**About this exercise**
Beginning with the first line of the entries below, quote each line until you reach and include the line with "BaGaO2F (P4/mmm), relaxed in PBEsol".

--- START ---

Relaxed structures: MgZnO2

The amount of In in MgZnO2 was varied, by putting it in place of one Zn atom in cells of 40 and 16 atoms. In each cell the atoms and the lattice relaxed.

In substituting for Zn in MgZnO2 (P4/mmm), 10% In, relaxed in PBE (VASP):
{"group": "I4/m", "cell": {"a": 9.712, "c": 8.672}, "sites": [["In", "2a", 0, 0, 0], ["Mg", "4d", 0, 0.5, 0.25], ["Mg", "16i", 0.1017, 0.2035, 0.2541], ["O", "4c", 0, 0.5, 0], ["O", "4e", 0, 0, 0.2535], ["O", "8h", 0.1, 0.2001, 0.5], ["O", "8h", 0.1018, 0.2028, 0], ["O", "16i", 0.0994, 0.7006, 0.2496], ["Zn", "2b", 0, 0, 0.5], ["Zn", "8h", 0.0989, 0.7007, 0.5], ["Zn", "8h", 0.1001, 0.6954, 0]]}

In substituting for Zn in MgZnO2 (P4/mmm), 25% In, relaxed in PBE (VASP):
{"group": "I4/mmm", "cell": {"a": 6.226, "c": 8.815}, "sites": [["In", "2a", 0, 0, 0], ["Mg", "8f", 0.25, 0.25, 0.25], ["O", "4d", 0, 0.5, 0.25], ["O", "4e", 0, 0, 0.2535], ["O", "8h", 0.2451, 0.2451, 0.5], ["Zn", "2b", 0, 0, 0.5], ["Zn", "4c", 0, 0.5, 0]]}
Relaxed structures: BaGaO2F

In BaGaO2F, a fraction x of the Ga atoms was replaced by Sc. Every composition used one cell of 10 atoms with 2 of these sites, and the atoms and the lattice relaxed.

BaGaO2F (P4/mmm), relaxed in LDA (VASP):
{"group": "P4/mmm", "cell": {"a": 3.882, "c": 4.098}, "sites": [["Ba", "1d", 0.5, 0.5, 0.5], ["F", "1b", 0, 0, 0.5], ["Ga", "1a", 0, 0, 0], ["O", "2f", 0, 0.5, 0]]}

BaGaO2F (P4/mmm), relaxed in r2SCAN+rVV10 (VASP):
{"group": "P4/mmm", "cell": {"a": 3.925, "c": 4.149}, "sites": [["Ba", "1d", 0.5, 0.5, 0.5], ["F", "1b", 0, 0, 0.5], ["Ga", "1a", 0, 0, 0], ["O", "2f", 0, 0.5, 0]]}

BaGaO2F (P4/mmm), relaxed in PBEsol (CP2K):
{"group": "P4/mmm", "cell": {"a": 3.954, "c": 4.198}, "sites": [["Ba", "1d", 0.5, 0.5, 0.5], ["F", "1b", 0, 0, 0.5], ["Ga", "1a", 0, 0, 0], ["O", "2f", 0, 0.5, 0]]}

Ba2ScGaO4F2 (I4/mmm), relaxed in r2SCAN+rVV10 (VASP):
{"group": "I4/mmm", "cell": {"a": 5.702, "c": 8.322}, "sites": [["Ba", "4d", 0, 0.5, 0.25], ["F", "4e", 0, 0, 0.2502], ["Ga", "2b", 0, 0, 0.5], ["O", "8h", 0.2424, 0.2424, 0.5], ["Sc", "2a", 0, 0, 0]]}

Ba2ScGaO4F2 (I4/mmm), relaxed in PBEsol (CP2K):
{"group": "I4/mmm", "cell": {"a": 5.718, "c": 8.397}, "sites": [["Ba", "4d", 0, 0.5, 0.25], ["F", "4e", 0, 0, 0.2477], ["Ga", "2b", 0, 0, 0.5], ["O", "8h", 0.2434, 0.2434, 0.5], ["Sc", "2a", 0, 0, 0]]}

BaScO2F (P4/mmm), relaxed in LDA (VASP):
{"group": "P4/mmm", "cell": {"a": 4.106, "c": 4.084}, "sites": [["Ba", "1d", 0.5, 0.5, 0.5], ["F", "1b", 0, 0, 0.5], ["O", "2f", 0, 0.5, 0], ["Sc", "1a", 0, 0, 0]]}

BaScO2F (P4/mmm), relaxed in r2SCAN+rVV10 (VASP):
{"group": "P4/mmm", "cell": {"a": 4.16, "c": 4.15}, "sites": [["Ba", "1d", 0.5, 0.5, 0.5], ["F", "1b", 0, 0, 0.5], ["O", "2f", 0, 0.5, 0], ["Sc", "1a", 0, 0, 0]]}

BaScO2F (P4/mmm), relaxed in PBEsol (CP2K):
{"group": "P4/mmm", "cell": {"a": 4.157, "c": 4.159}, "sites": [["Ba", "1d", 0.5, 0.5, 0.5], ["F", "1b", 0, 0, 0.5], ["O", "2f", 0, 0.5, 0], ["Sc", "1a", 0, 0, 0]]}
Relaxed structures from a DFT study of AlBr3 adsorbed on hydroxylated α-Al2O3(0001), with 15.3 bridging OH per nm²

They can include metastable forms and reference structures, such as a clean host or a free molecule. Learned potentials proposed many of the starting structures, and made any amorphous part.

--- END ---

**Answer box**
Relaxed structures: MgZnO2

The amount of In in MgZnO2 was varied, by putting it in place of one Zn atom in cells of 40 and 16 atoms. In each cell the atoms and the lattice relaxed.

In substituting for Zn in MgZnO2 (P4/mmm), 10% In, relaxed in PBE (VASP):
{"group": "I4/m", "cell": {"a": 9.712, "c": 8.672}, "sites": [["In", "2a", 0, 0, 0], ["Mg", "4d", 0, 0.5, 0.25], ["Mg", "16i", 0.1017, 0.2035, 0.2541], ["O", "4c", 0, 0.5, 0], ["O", "4e", 0, 0, 0.2535], ["O", "8h", 0.1, 0.2001, 0.5], ["O", "8h", 0.1018, 0.2028, 0], ["O", "16i", 0.0994, 0.7006, 0.2496], ["Zn", "2b", 0, 0, 0.5], ["Zn", "8h", 0.0989, 0.7007, 0.5], ["Zn", "8h", 0.1001, 0.6954, 0]]}

In substituting for Zn in MgZnO2 (P4/mmm), 25% In, relaxed in PBE (VASP):
{"group": "I4/mmm", "cell": {"a": 6.226, "c": 8.815}, "sites": [["In", "2a", 0, 0, 0], ["Mg", "8f", 0.25, 0.25, 0.25], ["O", "4d", 0, 0.5, 0.25], ["O", "4e", 0, 0, 0.2535], ["O", "8h", 0.2451, 0.2451, 0.5], ["Zn", "2b", 0, 0, 0.5], ["Zn", "4c", 0, 0.5, 0]]}
Relaxed structures: BaGaO2F

In BaGaO2F, a fraction x of the Ga atoms was replaced by Sc. Every composition used one cell of 10 atoms with 2 of these sites, and the atoms and the lattice relaxed.

BaGaO2F (P4/mmm), relaxed in LDA (VASP):
{"group": "P4/mmm", "cell": {"a": 3.882, "c": 4.098}, "sites": [["Ba", "1d", 0.5, 0.5, 0.5], ["F", "1b", 0, 0, 0.5], ["Ga", "1a", 0, 0, 0], ["O", "2f", 0, 0.5, 0]]}

BaGaO2F (P4/mmm), relaxed in r2SCAN+rVV10 (VASP):
{"group": "P4/mmm", "cell": {"a": 3.925, "c": 4.149}, "sites": [["Ba", "1d", 0.5, 0.5, 0.5], ["F", "1b", 0, 0, 0.5], ["Ga", "1a", 0, 0, 0], ["O", "2f", 0, 0.5, 0]]}

BaGaO2F (P4/mmm), relaxed in PBEsol (CP2K):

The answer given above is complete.